The National League for Democracy won a landslide election win last November. It now controls parliament and is preparing to pick the country's next president. 

Soe Zeya Tun/Reuters
Aung San Suu Kyi arrives to the opening of the new parliament in Naypyitaw, Myanmar, on Monday. After decades of struggle, hundreds of lawmakers from her National League for Democracy will form Myanmar's ruling party.

Myanmar entered a new political era Monday as members of Aung San Suu Kyi's pro-democracy party took their seats in parliament, paving the way for the selection of the country's first democratically elected government in more than five decades.

The National League for Democracy party (NLD) won 80 percent of the seats in November's watershed election. The challenge the party now faces is to turn "vague aspirations into a coherent policy platform" in one of Southeast Asia's poorest countries, Reuters reports. 

First, lawmakers must choose a new president to succeed Thein Sein, a retired general who will step down at the end of March.

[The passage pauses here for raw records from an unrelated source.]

4-layer MoSe2 homostructure with AbA CaC AbA BaB interlayer registry, anion positions in capital letters, lowest atomic plane first by LDA (remark: not checked against measurements) -> energy of the valence band top measured from the vacuum level above -5.219 eV, conduction band edge E_c relative to the vacuum level on the upper side -4.365 eV
R-type WSe2 homobilayer with AbA BcB stacking, +4% in-plane biaxial strain, sites labeled bottom to top, uppercase for anions and lowercase for cations by rev-vdW-DF2 with spin-orbit coupling (remark: not checked against measurements) -> VBM at Γ relative to the vacuum level above -5.037 eV, share of the VBM partial charge density in layer 1 from the bottom 45 %, share of the VBM partial charge density in layer 2 from the bottom 55 %, conduction band minimum at K relative to the top vacuum level -4.420 eV, projected weight of the lowest-energy conduction band state on layer 1 from the bottom 100 %, projected weight of the lowest-energy conduction band state on layer 2 from the bottom 0.00 %
antiparallel bilayer of CdI2-type ZnCl2 on H-MoTe2 in AbA BaC stacking, sites labeled bottom to top, uppercase for anions and lowercase for cations, strained to the same lattice parameter by r2SCAN+rVV10 (remark: not checked against measurements) -> E_VBM(K) − E_vac (top side) -4.944 eV, share of the VBM partial charge density in layer 1 from the bottom 100 %, share of the VBM partial charge density in layer 2 from the bottom 0.00 %, conduction band minimum at K relative to the top vacuum level -3.745 eV, projected weight of the lowest-energy conduction band state on layer 1 from the bottom 100 %, projected weight of the lowest-energy conduction band state on layer 2 from the bottom 0.00 %
5-layer stack of MoS2 in AbA CaC BcB CbC BaB stacking, anion positions in capital letters, lowest atomic plane first by rev-vdW-DF2 with spin-orbit coupling (remark: not checked against measurements) -> VBM at Γ relative to the vacuum level above -5.554 eV, share of the VBM partial charge density in layer 1 from the bottom 16 %, share of the VBM partial charge density in layer 2 from the bottom 43 %, share of the VBM partial charge density in layer 3 from the bottom 28 %, share of the VBM partial charge density in layer 4 from the bottom 11 %, share of the VBM partial charge density in layer 5 from the bottom 2 %
3L WSe2/MoSe2/WSe2 (AbA BcB AbA, bottom → top), sites labeled bottom to top, uppercase for anions and lowercase for cations, strained to the same lattice parameter by rev-vdW-DF2 (remark: not checked against measurements) -> energy of the valence band top measured from the vacuum level above -5.160 eV, conduction band edge E_c relative to the vacuum level on the upper side -4.055 eV
3-layer stack of α-In2Se3 (fourfold side down) in AbBcA CbBaC AbBcA stacking, anion positions in capital letters, lowest atomic plane first by r2SCAN+rVV10 (remark: not checked against measurements; rough, as the gap is nearly or fully closed) -> valence band edge position E_V relative to E_vac above the slab (at 0.30 of the path from Γ to M) -6.706 eV, share of the VBM partial charge density in layer 1 from the bottom 0.00 %, share of the VBM partial charge density in layer 2 from the bottom 0.00 %, share of the VBM partial charge density in layer 3 from the bottom 100 %, Γ-valley conduction band edge E_c relative to the vacuum level on the upper side -6.780 eV, projected weight of the lowest-energy conduction band state on layer 1 from the bottom 0.00 %
5-layer stack of WS2 in AbA BcB CaC BcB CbC stacking, anion positions in capital letters, lowest atomic plane first by optB86b-vdW (remark: not checked against measurements) -> energy of the valence band top measured from the vacuum level above -5.306 eV, conduction band edge E_c relative to the vacuum level on the upper side -4.205 eV
4-layer stack of H-MoTe2 in AbA BcB AbA BaB stacking, anion positions in capital letters, lowest atomic plane first by LDA (remark: not checked against measurements) -> energy of the valence band top measured from the vacuum level above -4.968 eV, conduction band edge E_c relative to the vacuum level on the upper side -4.191 eV
AbA CbC-stacked heterobilayer of Janus H-MoSTe (Te-Mo-S from bottom to top) on MoSe2, sites labeled bottom to top, uppercase for anions and lowercase for cations, strained to the same lattice parameter by r2SCAN+rVV10 (remark: not checked against measurements) -> VBM at Γ relative to the vacuum level above -6.131 eV, share of the VBM partial charge density in layer 1 from the bottom 1 %, share of the VBM partial charge density in layer 2 from the bottom 99 %, conduction band minimum at K relative to the top vacuum level -5.490 eV, projected weight of the lowest-energy conduction band state on layer 1 from the bottom 100 %, projected weight of the lowest-energy conduction band state on layer 2 from the bottom 0.00 %
5-layer stack of BN in Ab Ca Bc Cb Bc stacking, anion positions in capital letters, lowest atomic plane first by r2SCAN+rVV10 (remark: not checked against measurements) -> valence-band maximum (VBM) energy referenced to the upper vacuum level, at a fraction 0.93 of the path from Γ to K -6.091 eV, share of the VBM partial charge density in layer 1 from the bottom 0.00 %, share of the VBM partial charge density in layer 2 from the bottom 1 %, share of the VBM partial charge density in layer 3 from the bottom 21 %, share of the VBM partial charge density in layer 4 from the bottom 44 %, share of the VBM partial charge density in layer 5 from the bottom 34 %
a bilayer of WSSe (S-W-Se from the bottom) on MoSSe (Se-Mo-S from the bottom) in AbA BcB stacking, sites lettered from the bottom, anions in capitals, strained to a common lattice by LDA (remark: not checked against measurements) -> energy of the valence band top measured from the vacuum level above -4.733 eV, conduction band edge E_c relative to the vacuum level on the upper side -3.924 eV
SnS-type GeS monolayer, uniaxial strain ε = -2% (zigzag), other in-plane axis fixed, optimized from a polar initial guess by r2SCAN (remark: not checked against measurements) -> energy of the valence band top measured from the vacuum level above -5.358 eV, conduction band edge E_c relative to the vacuum level on the upper side -3.406 eV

While the military-dictated constitution bars Aung San Suu Kyi's from taking the presidency, she has said the NLD victory places her “above the president.” She has vowed to rule from behind the scenes through a proxy, though it's still a closely guarded secret whom she will nominate. 

"We don't know exactly when the presidential election will happen. We cannot tell you anything about who will be nominated as the presidential candidates as well," Zayar Thaw, an NLD legislator, told The Associated Press.

In the election of the president and other matters before parliament, observers are closely watching Aung San Suu Kyi's relationship with the military, reports Agence France Press. The constitution ensures that the military still controls a quarter of the seats in parliament and key government ministries, including home and defense. Aung San Suu Kyi has met with senior military leaders to try to ensure a smooth change of government, and they have vowed not to interfere.

Despite the challenges ahead, Roland Kobia, the European Union ambassador to Myanmar, said that the nation was on track to true democracy. “Myanmar is step by step confirming its aspiration to a real democratic change and to a genuinely new political direction,” he told the Guardian. “A lot still needs to be done, but meaningful progress can happen through the commitment of the Myanmar people and political will of its leaders.”

On the policy front, the NLD has made rooting out corruption a priority, along with improving the rule of law and raising living standards. As Delphine Schrank reported for The Christian Science Monitor last week:

In recent years, efforts for reforms under President Thein Sein, and the lifting of sanctions, meant an influx of foreign investment and loosening up of banking. But implementation has been unclear. The operations of military-linked conglomerates has been opaque. They, together with a handful of business moguls, have held a monopoly over key natural resources including oil and jade. That means the NLD economic team will have to tread carefully, according to members of its economic team. To really address an entrenched system of bribery, or “tea money” in the local parlance, will take a generational change, said tycoon Serge Pun.

Establishing an accountable and functioning democracy is only one of the hurdles Myanmar faces in the coming years. The new government will also have to contend with long simmering ethnic rebellions in several regions of the country and global pressure over human rights abuses against the Rohingya Muslim minority.